Raila meets Narok MCAs over Mau

Residents of Narok county during a demonstration in support of Mau Forest evictions, July 23, 2018. /KIPLANGAT KIRUI
Residents of Narok county during a demonstration in support of Mau Forest evictions, July 23, 2018. /KIPLANGAT KIRUI

Opposition leader Raila Odinga yesterday met leaders from Narok county over the emotive Mau Forest evictions.

The meeting at his Capitol Hill office followed claims of brutality and inhumane measures in the eviction of illegal settlers from the expansive forest complex.

The opposition chief did not address the press, though his office had invited the media earlier in the day.

The meeting, according to his handlers, gave Raila an opportunity to receive first-hand information from grassroots leaders as he devises a strategy to win back support in the region controlled by his nemesis, Deputy President William Ruto.

The delegation included MCAs and opinion leaders mainly from the Maasai community, which has been at odds with their Kalenjin neighbors over conservation and settlement in the forest.

Raila has not spoken out on the issue since the evictions began to enforce a government directive to clear the forest of human settlement beyond the areas allowed.

Read:

On June 25, DP Ruto announced that illegal settlers would be evicted from the largest water tower in East and Central Africa. The government has refused to back down.

The Mau issue has threatened to split Jubilee, with mainly Kalenjin MPs from the Rift Valley allied to Ruto accusing the government of evicting people from land that was given to them.

Senate Majority leader Kipchumba Murkomen last week claimed that Raila was the mastermind of the evictions, an accusation that Raila’s allies in the ODM party dismissed.

Raila did not respond.

Two days ago, Narok county commissioner George Natembea pledged that nobody will be allowed back into the forest, despite "blackmail" by politicians.

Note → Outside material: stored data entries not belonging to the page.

Calculated properties

- NiY2Te (Cmcm, No. 63): r²SCAN Re εr at 633 nm wavelength 5.7, imaginary part of the dielectric constant at a wavelength of 633 nm 10
- Ir2CoFe (I-4m2, No. 119): r²SCAN bare intraband plasma frequency ħω_p 4.68 eV, minimum unscreened ħω_p over polarizations 4.18 eV, solar energy absorption of an opaque layer 32 %, daylight transmittance of a 10 nm film 9 %, width of the photon-energy range with hyperbolic dispersion 0.00 eV, average interband contribution to Im(ε) in the 800–2500 nm range 62
- GaLa5 (C2/m, No. 12): r²SCAN saturation magnetisation μ_0M_s 0.017 T, spin polarization P at the Fermi energy -3 %
- NiZrHfSi2 (C2/m, No. 12): r²SCAN density of states at the Fermi energy including spin-orbit interaction 0.60 per eV per atom, E_coh with spin-orbit coupling 6.02 eV/atom
- Ta3K2Cl9 (C2/m, No. 12): r2SCAN+rVV10 elastic constant C46 -0.6 GPa
- Fe4VMg (F-43m, No. 216): r²SCAN enthalpy of formation 0.03 eV/atom
- Al3TlCs2F12 (R-3m, No. 166): r²SCAN me* 1.90 m_0
- SnGa (Cmcm, No. 63): r²SCAN bare intraband plasma frequency ħω_p 9.26 eV, minimum unscreened ħω_p over polarizations 8.76 eV, lowest bulk plasmon energy 13.54 eV, −Re(ε)/Im(ε) at a wavelength of 633 nm 1.3, solar energy absorption of an opaque layer 14 %, daylight transmittance of a 10 nm film 10 %
- C13H14FIN2 (P-1, No. 2): r2SCAN+rVV10 me* 7.70 m_0
- In4Rh3 (R-3m, No. 166): r²SCAN Rh 4d PDOS at EF (states/eV/Rh atom) 0.60, In 5s PDOS at EF (states/eV/In atom) 0.041, In 5p PDOS at EF (states/eV/In atom) 0.28
- Pd8Mn2S (P4/mmm, No. 123): r²SCAN mean Bader charge on manganese atoms 0.97 e, mean Bader charge on palladium atoms -0.20 e, mean Bader charge on sulfur atoms -0.37 e
- Ga2InZr5 (I4/mcm, No. 140): r²SCAN Ga quadrupolar coupling constant CQ (absolute value) 17.2 MHz, highest zero-field quadrupole resonance frequency of the Ga nuclei 9.68 MHz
DFT results

r²SCAN+rVV10 predicts that a surface O atom (bonded to Ga, and to C of the adsorbate; 0.1 Å above the adsorbate-free surface's top heavy atom) beside intact adsorbed hexafluorobutadiene on bare amorphous InGaZnO4 (coverage 0.86 per nm²) (remark: one small patch, and a learned potential made the glass; a bond of the surface opens) has a bond length d(O-Ga) of 1.83 Å and an O–C bond length to the adsorbate of 1.32 Å.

Simulation summary

Within r2SCAN+D3(BJ), a sheet of WMo4S4Se6 in Cm (2 layers) (remark: doubtful) is found to have an electron affinity χ of 4.38 eV.
CaY2TiP4 in P2/m was studied in r2SCAN, where its mean density of states in a window of roughly ±0.4 eV centred on E_F equals 0.179 states/eV per atom.
The (11-20) surface of AlB3P2As2 in P3m1 (6.7 Å film) was studied in vdW-DF, where its electron affinity χ equals 4.26 eV.
Fe5Si2Ge in I4/mmm, #139 was studied in PBEsol, where its total magnetic moment per atom equals 0.48 μB/atom.
A neutral aluminum-on-iron antisite (AlFe) (next to 2 Al and 12 Fe) in Fe8Al in I4/mmm, #139 (27-atom cell, Al-rich) was studied in r2SCAN, where its ΔE_f equals -0.59 eV.
A neutral Pd vacancy in La2PdZn in P21/m (32-atom cell, from the pure elements) was studied in PET-OMat-S (machine-learned potential), where its ΔE_f equals 2.19 eV.
SrLaRu2Si2 in P4mm, #99 was studied in r2SCAN, where its lattice constant a equals 4.262 angstrom and its length of lattice vector c equals 7.452 angstrom.
A neutral palladium vacancy (VPd) (4-fold site) in Y2Pd3AgAl4 in P-4m2, #115 (30-atom cell) was studied in LAK, where its mean density of states in a window of roughly ±0.4 eV centred on E_F equals 0.571 states/eV per atom.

Computed values

## rhombohedral Zn$_3$GeO$_4$ (R3m), +0.5% (0001) biaxial strain
rev-vdW-DF2 results
remark: doubtful: the gap is so narrow that the bands may be inverted
mean electron mass: 0.16 m_e

## orthorhombic Ba$_2$BiTaO$_6$ (Amm2), at the lattice parameters of Pb$_2$BiTaO$_6$
r2SCAN+rVV10 results
remark: doubtful
mean electron mass: 3.36 m_e

## monoclinic Sc$_4$N$_3$F$_3$ (C2), +2% strain along [100], no Poisson relaxation
GGA-PBE results
mean electron mass: 1.91 m_e

## orthorhombic Sr$_2$HfTiO$_6$ (Pmm2)
GGA-PBE results
mean electron mass: 1.32 m_e

## Mg3ZnSe4 (Cmmm)
LDA+U results
mean electron mass: 0.27 m_e

## WMoSe4, sheet, +2% biaxial strain in its plane
GLLB-SC results
mean electron mass: 0.35 m_e

## monoclinic In$_3$AlN$_4$ (Pm), +0.75% (100) biaxial strain
PBE+D3 results
mean electron mass: 0.08 m_e

## orthorhombic MgPb$_2$S$_2$Se (Imm2), -3% (001) biaxial strain
GGA-PBEsol results
remark: doubtful: the gap is so narrow that the bands may be inverted
mean electron mass: 0.22 m_e

## trigonal Tl$_9$Sb$_2$AsS$_9$ (P3m1), +3% (11$\bar{2}$0) biaxial strain
RPBE results
mean electron mass: 0.71 m_e

## Cu2ScAlO4 (C2/m), -1% uniaxial strain along [010]
GGA-PBEsol results
mean electron mass: 0.68 m_e

## orthorhombic TaSbO$_5$ (Amm2)
PBEsol+U results
mean electron mass: 0.49 m_e

## ScFeCl6, sheet
GGA-PBE results
remark: doubtful
mean electron mass: 3.88 m_e

## trigonal YLuO$_3$ (P3m1)
GGA-PBEsol results
mean electron mass: 0.80 m_e

## Li6O2ClBr (P4/mmm), -2% biaxial strain in the (001) plane
TPSS results
mean electron mass: 0.43 m_e

## α-ZrNI (Pmmn)
rVV10 results
mean electron mass: 0.44 m_e

## monoclinic Si$_5$GeN$_8$ (Pm)
GGA-PBE results
mean electron mass: 0.46 m_e

## orthorhombic MgZnHgTe$_3$ (Imm2), (001) in-plane biaxial strain of +2%, no out-of-plane cell relaxation
SCAN results
mean electron mass: 0.07 m_e

## orthorhombic Ga$_2$SiO$_5$ (Pnnm), (010) in-plane biaxial strain of +1%, no out-of-plane cell relaxation
GGA-PBE results
mean electron mass: 0.34 m_e

## CaZrO3 (Cm), -0.8% biaxial strain in the (010) plane
GGA-PBE results
mean electron mass: 1.20 m_e

## BaSrHf2O6 (Imm2, #44), at 20 GPa
r²SCAN results
mean electron mass: 0.60 m_e

## Pb$_3$GeSSe$_2$Te, two-dimensional (2D) nanosheet
GLLB-SC results
remark: doubtful
mean electron mass: 0.16 m_e

## monoclinic TaVNb$_2$O$_{10}$ (Cm), at a pressure of 5 GPa
GGA-PBEsol results
remark: doubtful
mean electron mass: 0.85 m_e

## rhombohedral CdMnSeTe (R3m), [0001] axis strained uniaxially by -1%
PBE+U results
remark: not the ground state
mean electron mass: 0.09 m_e

## rorisite (CaFCl) (P4/nmm)
optB88-vdW results
mean electron mass: 0.71 m_e

## trigonal Al2 Ga1 In1 N4 (P3m1, No. 156)
GGA-PBEsol results
mean electron mass: 0.22 m_e

## tetragonal Ga$_2$AlNAs$_2$ (I$\bar{4}$m2)
r²SCAN results
mean electron mass: 0.08 m_e

## wurtzite magnesium telluride, [1$\bar{1}$00] axis strained uniaxially by +3%
DFT-LDA results
mean electron mass: 0.16 m_e

## orthorhombic BaSnZr$_2$O$_6$ (Pmm2)
GGA-PBE results
mean electron mass: 0.78 m_e

## orthorhombic Ge$_4$SSe$_3$ (Pmc2$_1$), [100] axis strained uniaxially by -3%
DFT-LDA results
mean electron mass: 0.23 m_e

## orthorhombic Mg$_2$TlAlCl$_8$ (Cmmm), at a pressure of 0.5 GPa
PBE+D3 results
mean electron mass: 0.57 m_e

## orthorhombic Al$_5$NP$_4$ (Imm2), [010] axis strained uniaxially by -1.6%
PBE+D3 results
mean electron mass: 0.43 m_e

## monoclinic Zr$_2$SbAs$_3$S$_{12}$ (Pm)
r²SCAN results
mean electron mass: 0.85 m_e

He said some of the evictees had turned themselves into internally displaced persons to attract sympathy as part of their strategy to return to the water catchment.

“We will not allow anybody to sit by the roadside or some schools as IDPs in the hope that after some time, they will be allowed back into the forest. This time round, the eviction is final. People have been playing politics with the lives of Kenyans for a long time,” Natembea said on Emoo FM.

The county commissioner claimed that some of the evictees were burning their own houses to portray the eviction process as inhumane.

“It's sad that after people peacefully vacated, politicians trooped to the forest and some people began torching their houses to make it seem that the police are doing it. It's foolishness,” Natembea said.

Read:

“Right now, there is no burning house. But if Murkomen says he is going there in the afternoon, you will see houses burning,” he added.

Yesterday was the first time Raila met political leaders from the region since his March 9 handshake with President Uhuru Kenyatta.

Earlier, his spokesman Denis Onyango told journalists that a briefing scheduled for 11.30am had been put off until 3pm "to give room for more consultations".

However, by press time last evening, Raila was still holed up in the meeting, whose aim was seen as mapping out a strategy on his position over the Mau issue.

Sources said the ODM leader is keen to avoid plunging into the same mistake he made when he backed government evictions from the forest while Prime Minister. It cost him support in the region when Ruto and other top leaders turned against the plan approved by the Mwai Kibaki Cabinet.

Ruto rode on the backlash to change the region that had been under Raila’s control in 2007. The same was repeated in the 2013 General Election.

In 2009, Raila tabled a list in Parliament that showed the people who had benefitted from Mau Forest allocation during the Moi administration.

Among those listed as beneficiaries was then Baringo Central MP Sammy Mwaita and other 49 individuals and companies.

Kiptagich Tea Estates, Sian Enterprises and Kelewa Enterprises, which were all linked to retired President Daniel Moi, were given 80, 118.89 and 28.80 hectares, respectively.

Baringo Senator Gideon Moi was said to have received 44.74 hectares in the same area, according to the report which was prepared by former Rift Valley PC and now Chief Administrative Secretary Noor Hassan Noor.

Moi's aide, John Lokorio, was listed as having received 23.5 hectares in Nakuru and Zakayo Cheruiyot 1,955 hectares. Mwaita had reportedly acquired 23.5 hectares, also in Nakuru. The Little Sisters of St Francis of the Catholic Church got 2,956 hectares.

The report was tabled in Parliament.